Container technology and Docker, in particular, enables application development agility through their developer-centric tooling. As I discussed in my previous blog, the fundamental problem containers set out to address is to enable seamless portability of applications across machines.
The layered copy-on-write implementation of Container images enables faster application builds, efficient storage of images in repository and faster boot-up times for containers. However, the top-most writeable layer is a non-starter for data persistence. Due to the ephemeral nature of the containers, cloud native remained exclusive to stateless applications during their initial years. But, not anymore!
What was missing?
The local data volumes helped developers get past the data persistence problem but, when containers are deployed in large scale or in production, the local data volumes posed several challenges to the applications and operations teams:
- Data inaccessibility: Container orchestrator (CO) platforms like Kubernetes schedule application services based upon the resources available within a cluster. However, by placing the application data on the storage devices available within the local server, container schedulers cannot flexibly schedule or reschedule services, as pointed out in the figure below.
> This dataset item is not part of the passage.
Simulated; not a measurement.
{"formula": "PdAs2F8", "space_group": "C2/m", "property": "electric field gradients and quadrupole couplings", "method": {"name": "r²SCAN+rVV10", "program": "dft", "known_error": "In our tests on 74 crystals, 83 quadrupole couplings of various elements lay typically 10% from the measured ones, and within 25% four times in five, though small ones can be far off."}, "notes": ["The gradients are for atoms at rest. Vzz is the tensor's principal value of largest size. A coupling is the size of eQVzz/h, for the isotope's tabulated quadrupole moment Q (Stone, IAEA, INDC(NDS)-0833, 2021). A site's number counts its element's sites in the structure's order."], "caution": "The crystal's structure or ground state is in some doubt; see the notes after the results.", "values": {"sites": {"Pd": {"Vzz_1e21_V_per_m2": null}, "As": {"Vzz_1e21_V_per_m2": -26.7, "asymmetry": 0.48, "Vzz_axis": "at 46° to its shortest bond (to F)", "isotope": "75As", "quadrupole_coupling_size_MHz": 201, "highest_NQR_line_MHz": 104}, "F1": {"Vzz_1e21_V_per_m2": 16.4, "asymmetry": 0.13}, "F2": {"Vzz_1e21_V_per_m2": 16.3, "asymmetry": 0.18}, "F3": {"Vzz_1e21_V_per_m2": 16.4, "asymmetry": 0.42}}}, "structure": {"cell": {"a": 11.231, "b": 6.665, "c": 5.179, "beta": 120.99}, "sites": [["Pd", "2a", 0, 0, 0], ["As", "4i", 0.3305, 0, 0.9339], ["F", "4i", 0.1642, 0, 0.6233], ["F", "4i", 0.4036, 0, 0.7044], ["F", "8j", 0.1516, 0.1974, 0.0901]], "relaxed_in": "r²SCAN+rVV10", "starting_structure": "a calculated one from the Alexandria database"}, "ground_state": {"method": "r²SCAN+rVV10", "program": "dft", "energy_above_hull_meV_per_atom": 132, "magnetic_order": "none"}, "notes_on_the_results": {"notes": ["In 10²¹ V/m², Vzz comes out as −42.5 (asymmetry 0.11) at Pd. That isn't given as a value, since it's what is left of large parts that cancel, on which our codes have disagreed.", "By Löwdin's projections, As's p orbital along the axis of Vzz holds 0.72 electrons, and the two across it 0.48 each on average. These counts move charge from anions to cations, so they compare only between sites with like neighbours, and to about 0.03 electron. In our tests such counts followed large changes of a gradient, but not always those of about 10%.", "The remaining notes are on the crystal's structure and ground state.", "The crystal's relaxation moved far from the starting structure.", "In our tests on compounds of Rh, Ir, Pd, Pt or Au with oxygen or a halogen, so narrow a gap in r²SCAN+rVV10 was typically 45 to 65% narrower than HSE06's, which may itself be too wide."]}, "run_times": {"this_property": ["r²SCAN+rVV10 single point with electric field gradients (11 atoms, 252 k-points): 7 s on 16 vCPUs (AMD EPYC).", "r²SCAN+rVV10 single point (11 atoms, 252 k-points): 9 s on 16 vCPUs (AMD EPYC).", "Together these used 4.3 vCPU-minutes."]}}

- Limited scalability: The local data volume can scale in terms of both performance and capacity only to what is available in the local node.
- High availability for enterprise applications: Enterprise application require 6-9’s of data availability. However, local data volumes are prone to data loss should either the direct attached storage (DAS) devices or the entire server fail abruptly.
- Infrastructure inefficiency and management complexity: Keeping silos of data spread across random servers in the cluster lead to inefficient utilization of storage and complex enterprise data life cycle management.
Storage strategy for stateful containers:
A better deployment pattern for persistent layer would be to abstract storage devices available across multiple server nodes and create a virtual pool of storage, from which container schedulers can draw storage, as shown below.
Dell ScaleIO software defined storage helps you just achieve that while delivering very high performance, enterprise-class features and the ability to run infrastructure as a code.
- ScaleIO is hardware-agnostic and can take advantage of any type of media available in the industry-standard x86 hardware.
- The enterprise features such as data services, multi-tenancy, high resiliency and security enable deploying enterprise applications in cloud native architecture.
- As a software-based storage that can be deployed and operated through its API, ScaleIO integrates seamlessly into the cloud native ecosystem.